One of the challenges is that all components of the phone—not just the OLED display itself—have to be equally flexible; for example, the cover screens. Rigid phones typically use glass covers, which provide a crystal-clear image and lasting durability. But, glass screens don’t fold. While plastic screens provide the flexibility to bend and fold, they scratch easily and don’t provide the same clarity as glass screens. So the race to develop foldable phones may actually be the race to develop more flexible glass and glass-like materials to use as the cover layer on next-gen foldable displays. (Refer to Radiant’s recent blog post, Raise a Glass to Glass for more on this topic).

Additionally, there can be issues with production of flexible OLED displays. Low OLED yields have been well documented in both the television and smartphone industries. As recently as August 2017, Foxconn was reporting only 60% yield on the iPhone 8 OLED screens that it was producing. This means that as many as 40 out of every 100 units produced did not meet quality standards and could not be used. Low yield leads to a lot of wasted materials and high costs, making mass production for OLED-based consumer electronics much less financially viable.

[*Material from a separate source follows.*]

DFT results

Within DFT-PBEsol, Y3MnAlPS6 in P1 (far pair) (remark: not the ground state; doubtful: the moment doesn't fit the electron count, so bands are partly filled on this k-mesh) is found to have a net spin moment of the cell of 7.5 μB and a largest spin moment on one atom of 3.297 μB.
A Bi atom occupying a Ge lattice site (site 2 of 2) in MgSnGe₂O₆ in R3 (1 in every 8 substituted) was studied in WC (remark: doubtful), where its net spin moment of the cell equals 0.465 μB and its largest spin moment on one atom equals 0.045 μB.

LG's curved OLED 4K television screens. By September 2017, LG was reporting 85% yield on it's large format OLED screens, helping bring down costs to a more affordable market price. Photo: Creative Commons attribution 2.0 Generic license.

More recently, some small-screen manufacturers have managed to work the kinks out of OLED production. For example, Samsung has been able to achieve 90% yield on OLED displays for smartphones. However, when “flexible” is added to the requirements list, yield issues arise again due to challenges producing or sourcing the optimal cover material.

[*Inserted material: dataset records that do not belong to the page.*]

Simulation summary

[PBEsol] RaCd2P2 (space group I4/mmm): formation energy = -0.51 eV/atom
[r²SCAN+D3(BJ)-ATM] (11-20) Zr3MoAl2N2 surface (space group P3m1), 6.4 Å thick: work function = 3.13 eV
[HSE06] Cu2HgSnTe4 (space group I-42m), nickel substituting for mercury, on 1 of 4 sublattice sites: calculated gap between filled and empty levels = 0.000 eV
[TPSSh] In4Al2P2SbAs3 (space group Pm) (remark: doubtful: it includes the strain energy of another functional's geometry): energy of mixing from In2AlPAs2 and In2AlPSb2 in the Pm structure = 12.04 meV/atom
[r²SCAN+D4] Ag2CdSiSSe3 (space group Cm), copper substituting for cadmium, on 1 of 4 sublattice sites (remark: doubtful: the moment doesn't fit the electron count, so bands are partly filled on this k-mesh): net spin moment of the cell = 0.659 μB, largest spin moment on one atom = 0.199 μB
[r2SCAN] Cu5Al2 (space group R-3m): formation energy = -0.05 eV/atom
[vdW-DF2] HfNiZn11 (space group P-1), neutral zinc vacancy defect (next to 2 Ni and 8 Zn), 26 atoms per supercell, pure elements as reference (remark: doubtful: it includes the strain energy of another functional's geometry): formation energy = -0.59 eV
[PBEsol] Pt2Te3 (space group R-3m), nickel substituting for platinum (next to 6 Te), on 1 of 16 sublattice sites: substitution energy = 0.62 eV
[r2SCAN] TiMnCoGe (space group F-43m), neutral germanium-on-cobalt antisite defect, 32-atom supercell: mean outward shift of the defect site's first shell of neighbours = 0.069 Å, largest shift of a host atom = 0.109 Å
[PBEsol] Hg2Zn3Se5 (space group Imm2), (100) surface, 6.2 Å film: electron affinity = 4.21 eV
[PET-MAD-S 1.6 (machine-learned potential)] ordered Ta0.25Nb0.75As0.5P0.5 (space group Cm): shear modulus (Hill average) = 96.63 GPa, Young's modulus (Hill average) = 242.4 GPa, highest zone-centre vibration of the computed cell = 370.4 cm⁻¹, energy of mixing from Nb2AsP and Ta2AsP in the Cm structure = -2.028 meV/atom, Poisson's ratio (Hill average) = 0.254, longitudinal speed of sound in a polycrystal = 5.930 km/s
[PBEsol] BaPdO3 (space group C2/m), (100) surface, 9.7 Å film: ionization potential = 3.82 eV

Foldable phones rely on flexible, active matrix OLED (AMOLED) screens. AMOLEDs are thin, light, and flexible in part because they don’t require a rigid backlight, making them the top choice for many innovative smartphone brands.

The production challenges for flexible vs. rigid OLED displays are a bit different. David Shieh explains the AMOLED production processes in detail in this article. He says, “Challenges include key equipment, substrate, backplane, emitting layer, color patterning, encapsulation, touch panel, and cover windows.” Flexible displays require different approaches to the substrate and carrier glass, encapsulation method, cutting, and touch-sensor patterning. Even manufacturers who have been successful at achieving desired display quality with rigid OLED can be challenged by these aspects of flexible display production.

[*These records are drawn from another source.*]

* YbBO$_3$H [#14]: r2SCAN meta-GGA D(E$_F$) 0.096 per eV per atom
* MnAs$_4$S$_7$ [#12]: r2SCAN+rVV10 bulk-to-shear modulus ratio 1.54, speed of sound (longitudinal) 4.17 km/s, transverse speed of sound 2.46 km/s, average speed of sound 2.72 km/s, characteristic Debye temperature Θ 294 K, theoretical minimum κ$_L$ 0.67 W/m·K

At the HSE06+D3(BJ) level, Zr₂S₂SeTe (P3m1, trigonal) ((0001)-plane biaxial strain: +1%) shows a mean atomic volume of 23.9 Å3/atom.
According to DFT-PBEsol, Pb4Cd2Se3Te3 (Cm) has a bulk modulus of 52 GPa.
According to DFT (r2SCAN), Ga4NAs2P (P3m1) has a lowest optical-branch frequency at the BZ center (negative for an imaginary mode) of 52.18 cm⁻¹.
At the DFT (r2SCAN) level, CaMg₂P₂O₈ (P3̄, trigonal) shows a mean atomic volume of 13.4 Å3/atom.
According to DFT (r2SCAN), NbTaSi2C4 (P3m1) (-1.6% uniaxial strain along [11-20]) has a lowest optical-branch frequency at the BZ center (negative for an imaginary mode) of 79.70 cm⁻¹.
According to DFT-PBEsol, Zn2Mg2SeTe3 (R3m) (+2% uniaxial strain along [11-20], other dimensions held) (remark: without LO-TO splitting) has an ω_max(Γ) of 281 cm⁻¹.
At the r2SCAN+rVV10 level, HfS2 (P63mc) shows a lowest optical-branch frequency at the BZ center (negative for an imaginary mode) of 19.05 cm⁻¹.
According to DFT-PBEsol, Sr₄Ga₆O₁₂Te (I4̄3m, cubic) (lattice fixed to that of Sr₄Al₆O₁₂Te) has a calculated smallest valence-to-conduction band gap at the same k-point of 2.277 eV.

One critical step in the process of identifying issues and ensuring the quality of displays is having an effective inspection and testing solution in place. Radiant’s experience qualifying flat panel displays—including smartphone technologies manufactured by the leading consumer electronics companies—has enabled us to develop the latest innovative testing and correction solution for OLED screens. Algorithms and test methods that we have engineered to detect defects in FPD and large format OLED screens also apply to the smaller smartphone screens: measuring and qualifying issues like mura (blemishes), non-uniformity, pixel defects, and measuring the independent emissions of OLED displays for uniform brightness and color at the subpixel level. 

These same quality testing methods can be extended to testing the quality of flexible/foldable OLED screens. Radiant’s ProMetric® imaging colorimeter and TrueTest™ Software solution not only detects and quantifies OLED display defects and subpixel emissions, but can correct them in a process called “demura”.